[ACTIVITIES]
1. Decide whether each of these statements agrees with the text on the server outage, answering yes or no and quoting the deciding words exactly: (a) The permissions change was made from root. (b) The narrator was not allowed on the server. (c) The narrator saw the website die during the client presentation.
2. List the three things that the narrator states in the sentence beginning "I had access to" in the text on the server outage.
3. According to the last sentence of the text on the server outage, state what "we" lack.

Early in my career, I broke a client’s production system in the worst possible way.
It was a last‑minute fix before a big presentation. I had access to the Linux server, I was under pressure, and I made a single recursive permissions change from root. It felt harmless in the moment — a quick way to “just make it work” before the meeting. Twenty minutes later, sitting in the middle of the client presentation, I watched their website die in slow motion as cache TTLs expired and processes started failing, one by one. And there is a special kind of pain in realising that you are the cause of an outage you can’t stop, in front of the people who trusted you.
The truth is brutal: I was allowed on that server, but I did something I should never have been technically able to do.
That experience never left me. At the time it was an embarrassing war story. In hindsight, it was a perfect microcosm of the industry’s real problem: not the absence of tools, but the absence of meaningful control. We do not lack access. We lack guardrails.

[DATA SHOWN]
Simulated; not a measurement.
{"formula": "ScCu2", "space_group": "I4/mmm", "property": "a structure, formation energy and energy above competing phases from up to four learned potentials", "method": {"name": "a look by learned potentials, starting from the crystal as relaxed in r²SCAN", "program": "UPET 0.3.1; MACE 0.3.16; ASE 3.30", "run_in": "the learned potential PET-MAD", "as_run": ["Learned potentials relaxed the crystal again, with its symmetry kept, so the structure and all values here come from their relaxations and not from DFT's. They give no moments and no gap. This is PET-MAD's structure."], "in_general": "Up to four learned potentials, and not DFT, relax the crystal, its elements and its likeliest competing phases: PET-MAD 1.6 and PET-OMATPES, which learned r²SCAN, and PET-OMat and MACE-MPA-0, which learned PBE. The first that suits it gives the values. None has dispersion or tells magnetic orders apart. For nine in ten dense, nonmagnetic crystals, volume was within 1% of r²SCAN's, and energy above competing phases within 25 meV per atom. ASE relaxes each structure, and our own scripts compare their energies. A gas is taken as a solid, with a fixed correction to r²SCAN's gas in the potentials that learned that functional."}, "notes": ["potential | learned from | space group | volume (Å³ per atom) | formation energy (eV per atom) | height above the lowest mixture (meV per atom) | height above the formula's lowest other listed structure (meV per atom)", "Fixed settings of the potentials' relaxations of a crystal and its competing phases, unless a run says otherwise: BFGS moves the atoms and the cell together, in steps of up to 0.15 Å, until the forces are under 0.003 eV/Å or ten energies in a row lie within 0.04 meV per atom. It stops after 300 steps, or fewer in a cell of over 20 atoms, and has then settled only if its energy moved by under 2 meV per atom in the last fifth of those steps."], "structure": {"cell": {"a": 3.269, "c": 8.327}, "sites": [["Sc", "2a", 0, 0, 0], ["Cu", "4e", 0, 0, 0.3253]], "relaxed_in": "r²SCAN", "starting_structure": "a calculated one from the Materials Project"}, "values": {"volume_in_a_learned_potential_at_its_own_relaxed_structure_in_Å³_per_atom": 14.92, "formation_energy_in_a_learned_potential_at_its_own_relaxed_structures_in_eV_per_atom": -0.254, "energy_above_competing_phases_in_a_learned_potential_at_its_own_relaxed_structures_in_meV_per_atom": 9}, "notes_on_the_results": {"notes": ["Learned potentials relaxed the crystal again, with its symmetry kept, so the structure and all values here come from their relaxations and not from DFT's. They give no moments and no gap. This is PET-MAD's structure.", "Relaxed ScCu₂: space group I4/mmm, 3 atoms in the primitive cell, 14.92 Å³ per atom, 6.38 g/cm³", "{\"group\": \"I4/mmm\", \"cell\": {\"a\": 3.266, \"c\": 8.393}, \"sites\": [[\"Sc\", \"2a\", 0, 0, 0], [\"Cu\", \"4e\", 0, 0, 0.3231]]}", "Neighbours: Sc has 10 Cu (2 at 2.71 and 8 at 2.75 Å) and 4 Sc at 3.27 Å. Cu has 5 Cu (4 at 2.61 and 1 at 2.97 Å) and 5 Sc (1 at 2.71 and 4 at 2.75 Å).", "PET-MAD | r²SCAN | I4/mmm | 14.92 | −0.254 | 9 | 8", "PET-OMATPES | r²SCAN | I4/mmm | 14.87 | −0.238 | −3 | 2", "PET-OMat | PBE | I4/mmm | 15.15 | −0.258 | −11 | −1", "MACE-MPA-0 | PBE | I4/mmm | 15.21 | −0.254 | −5 | 0", "Each potential's energies are on its own scale. It relaxed the elements too, and the listed phases that were likeliest to compete: 7 compounds of other formulas and 2 other structures of this formula. In PET-MAD the energy above these competing phases is 9 meV per atom, which is the height above the mixture.", "In PET-MAD, PET-OMat and MACE-MPA-0, the lowest mixture is 59% Sc₇Cu₁₀ (structure by analogy, space group Cmce) and 41% Sc₂Cu₇ (from our own calculations, space group C2/m), by atoms. In PET-OMATPES, it is 60% Sc₂Cu₇ (from our own calculations, space group C2/m) and 40% ScCu (from the Materials Project, space group Pm-3m), by atoms. In each potential, the formula's lowest other listed structure is ScCu₂ (structure by analogy, space group Cmcm).", "Relaxing the crystal took 11 steps in PET-MAD, 7 steps in PET-OMATPES (from PET-MAD's result), 5 steps in PET-OMat and 5 steps in MACE-MPA-0."]}, "run_times": {"this_calculation": ["The learned potentials MACE-MPA-0, PET-MAD, PET-OMat and PET-OMATPES, relaxation in each, 14 runs: from 15 s (3 atoms) to 37 s (34 atoms) on 4 vCPUs, summing to 6.4 min."]}}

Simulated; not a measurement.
{"formula": "Rb2Cu2ThS4", "space_group": "C2/m", "property": "relaxed structure and formation energy", "method": {"name": "r²SCAN", "program": "our DFT code", "known_error": "On compounds other than oxides and halides in our tests, it missed measured formation enthalpies by 0.06 eV per atom and volumes by 1.6% on average. Its competing phases and elements may have used any of our builds. Put on one zero, their energies agreed within 0.13 meV per atom in nine of ten, but about one magnetic run in fifty ended in another state."}, "notes": ["A learned potential took the relaxation's first steps, and DFT finished it. No distortion of lower symmetry was looked for, except any that an order of spins or orbitals brings, so the crystal may be unstable against one.", "The values with spin–orbit coupling rest on a further run, with no atom moved. All the others leave it out. In our tests on ThN and ThTe, the coupling raised the formation energy by 0.01 eV per atom in our DFT code, but by 0.06 and 0.03 in VASP.", "The hull is built from a list of measured and predicted phases of these elements, in the same method. Most of those were relaxed by a learned potential and then loosely by DFT, which in a few left the potential's cell as it was.", "In our tests the cohesive energies of 22 transition metals missed by 0.4 eV per atom on average, and a compound carries its elements' errors in proportion.", "In our tests the cohesive energies of Th to Cm missed by up to 1 eV per atom.", "A label such as S1 counts that element's sites, in the structure's order.", "The formation energy is relative to bcc Rb, fcc Cu, fcc Th and orthorhombic S₈.", "Our list of phases has no other structure of this formula, so none was compared.", "Thorium has no stable isotope, so this crystal is radioactive.", "r²SCAN puts Cu's and Ag's filled d levels too high, so such a compound's gap is typically 0.6 to 1.1 eV too narrow, and can close."], "structure": {"cell": {"a": 14.662, "b": 4.051, "c": 7.853, "beta": 109.49}, "sites": [["Rb", "4i", 0.1388, 0, 0.5643], ["Cu", "4i", 0.3201, 0, 0.0143], ["Th", "2a", 0, 0, 0], ["S", "4i", 0.2002, 0, 0.1607], ["S", "4i", 0.4764, 0, 0.2294]], "relaxed_in": "r²SCAN", "before_relaxation": {"source": "a calculated one from the Alexandria database", "space_group": "C2/m", "cell": {"a": 14.713, "b": 4.072, "c": 7.894, "beta": 109.32}, "sites": [["Rb", "4i", 0.1391, 0, 0.5665], ["Cu", "4i", 0.3214, 0, 0.0142], ["Th", "2a", 0, 0, 0], ["S", "4i", 0.1997, 0, 0.1605], ["S", "4i", 0.4775, 0, 0.2285]]}}, "values": {"formation_energy_eV_per_atom": -1.421, "energy_above_hull_meV_per_atom": 5, "cohesive_energy_eV_per_atom": 4.43, "band_gap_eV": 1.31, "gap_is_direct": true, "least_direct_gap_eV": 1.31, "density_g_per_cm3": 4.97, "volume_Å3_per_atom": 24.43, "magnetic_order": "none", "formation_energy_with_spin_orbit_eV_per_atom": -1.42, "band_gap_with_spin_orbit_eV": 1.3, "least_direct_gap_with_spin_orbit_eV": 1.3, "dimensions_of_bonding": 3, "is_polar": false, "nearest_neighbours_Å": {"Cu–S": 2.35, "Th–S": 2.78, "Rb–S": 3.31}, "neighbours": {"Rb": "7 S at 3.31 to 3.57 Å", "Cu": "4 S (1 at 2.35, 1 at 2.40 and 2 at 2.41 Å), 2 Cu at 2.84 Å and 2 Th at 3.36 Å [CuS₄ tetrahedron, angles 108 to 114°]", "Th": "6 S (2 at 2.78 and 4 at 2.81 Å) and 4 Cu at 3.36 Å [ThS₆ octahedron]", "S1": "3 Cu (1 at 2.40 and 2 at 2.41 Å), 1 Th at 2.78 Å and 3 Rb (2 at 3.31 and 1 at 3.57 Å)", "S2": "1 Cu at 2.35 Å, 2 Th at 2.81 Å and 4 Rb (2 at 3.38 and 2 at 3.54 Å)"}, "shortest_distances_of_other_pairs_Å": {"Rb–Cu": 3.65, "Rb–Rb": 3.85}, "lowest_mixture_of_other_formulas": [{"formula": "RbCuThS3", "space_group": "Cmcm", "share_of_atoms": 0.667, "formation_energy_eV_per_atom": -1.7, "structure_is_by_analogy": true}, {"formula": "RbCuS", "space_group": "Cmcm", "share_of_atoms": 0.333, "formation_energy_eV_per_atom": -0.878, "structure_is_from": "OQMD"}], "energy_above_that_mixture_meV_per_atom": 5}, "notes_on_the_results": {"notes": ["Through its 4 S, Cu shares edges with 2 Cu and 2 Th, and corners with 2 Cu (Cu–S–Cu 114°) and 1 Th. Through its 6 S, Th shares edges with 4 Cu and 2 Th, and corners with 2 Cu. That count leaves out Rb.", "No moments survive from a start with parallel spins.", "The band gap is direct, at Γ."]}, "run_times": {"relaxation_and_ground_state": ["The learned potential PET-MAD, first guess at the structure, which DFT may not use (9 atoms): 13 s on 4 vCPUs (Intel Xeon).", "Our DFT code, r²SCAN single point, 3 runs (9 atoms): from 8 s (36 k-points) to 19 s (200 k-points) on 4 vCPUs (Intel Xeon), summing to 41 s.", "Our DFT code, r²SCAN relaxation (9 atoms, 48 k-points, 5 steps): 21 s on 4 vCPUs (Intel Xeon).", "Our DFT code, r²SCAN single point with band energies, 2 runs (9 atoms, 48 k-points): 8 s (bands at 10 k-points) and 18 s (bands at 88 k-points) on 4 vCPUs (Intel Xeon).", "Our DFT code, r²SCAN+SOC single point with band energies (9 atoms, 36 k-points, bands at 9 k-points): 8 s on 16 vCPUs (Intel Xeon).", "Together these used 8.9 vCPU-minutes."]}}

[RESPONSES TO THE TASKS]
1.
(a) Yes: "I made a single recursive permissions change from root"
(b) No: "I was allowed on that server"
(c) Yes: "sitting in the middle of the client presentation, I watched their website die in slow motion"

2.
- The narrator had access to the Linux server.
- The narrator was under pressure.
- The narrator made a single recursive permissions change from root.

3. Guardrails.